RSPB Saltholme, the popular nature reserve, between Stockton-on-Tees and Hartlepool, is celebrating the success of two marsh harrier chicks fledging this summer. Thanks to the hard work of the team in managing the reedbed habitat, the birds have bred on the site for the first time since it opened in 2009.
Marsh harrier populations declined in the 1970s due to a chemical called DDT, used to control pests, entering the food chain and poisoning the birds. The RSPB campaigned to have DDT banned and succeeded, which resulted in the population of marsh harriers and other birds of prey increasing and using reserves such as RSPB Saltholme to raise their chicks.
Ed Pritchard, RSPB Saltholme’s Warden said: “It is great to have a successful pair of breeding marsh harriers here. They are frequent visitors and are often seen flying low over the reedbed but to have them make it their home is very exciting.”
RSPB Saltholme has a whole host of birds of prey using the reserve all year round and to raise awareness they are hosting a Bird of Prey event on Saturday 10th August from 10.30am – 1.30pm.
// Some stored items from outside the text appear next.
With PET-OMAD-S (machine-learned potential), we obtain for cubic cadmium mercury oxide CdHg3O4 (space group Pm-3m) a maximum zone-centre phonon frequency ω_max of the modelled cell of 328.2 cm^-1.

First-principles data

At the DFT (r2SCAN) level, AuP in Imma shows an average electronic permittivity εel of 10.60, an isotropic average of the static dielectric tensor of 10.8, an average polar optical phonon energy ħω_po of 8 meV and an average phonon energy ⟨ħω⟩ of 27 meV.
According to HSE06 with spin–orbit coupling, p-type carriers in Ge₃TeSe₂ in P3m1, no. 156 has a peak thermoelectric power factor per relaxation time at 300 K for a thermopower magnitude of 100 μV/K or more of 9.5 ×10¹⁰ W/(m K² s) and a peak thermoelectric power factor per relaxation time at 600 K for a thermopower magnitude of 100 μV/K or more of 42 ×10¹⁰ W/(m K² s).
Simulation summary

AlGa<sub>3</sub>TeS<sub>2</sub>Se (Cm) was studied in LDA (remark: doubtful: it includes the strain energy of another functional's geometry), where its mixing enthalpy with respect to P3m1 AlGa<sub>3</sub>Te<sub>3</sub>Se and P3m1 AlGa<sub>3</sub>S<sub>3</sub>Se equals 17.53 meV/atom.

DFT results

BGaLi<sub>2</sub>S<sub>4</sub> (space group No. 7) by a calculation of effective masses (r2SCAN on HSE06's structure, without spin-orbit coupling) -> holes' distance to the next band at their edge 0.04 eV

There will be a programme of talks, family activities, a tombola and the opportunity to find out more about some of the UK’s most threatened birds, including the hen harrier.
Aimée Lee, RSPB Saltholme’s Visitor Experience Manager said: “Events such as Bird of Prey Day are vital to educate people about the struggle some of our birds of prey, such as the hen harrier, face in the UK. We were overjoyed to see marsh harrier and hen harrier using the site this year, but they’re still at risk from illegal persecution. By raising awareness of how brilliant these birds are, we hope to protect them.”
The talk sessions are free to attend and will be based on a first come first served basis. Usual entry fees apply if exploring the wider reserve.
Saltholme is open from 9.30am - 5.00pm from 1 April – 31 October and 9.30am - 4.00pm from 1 November – 31 March and is open every day apart from Christmas day.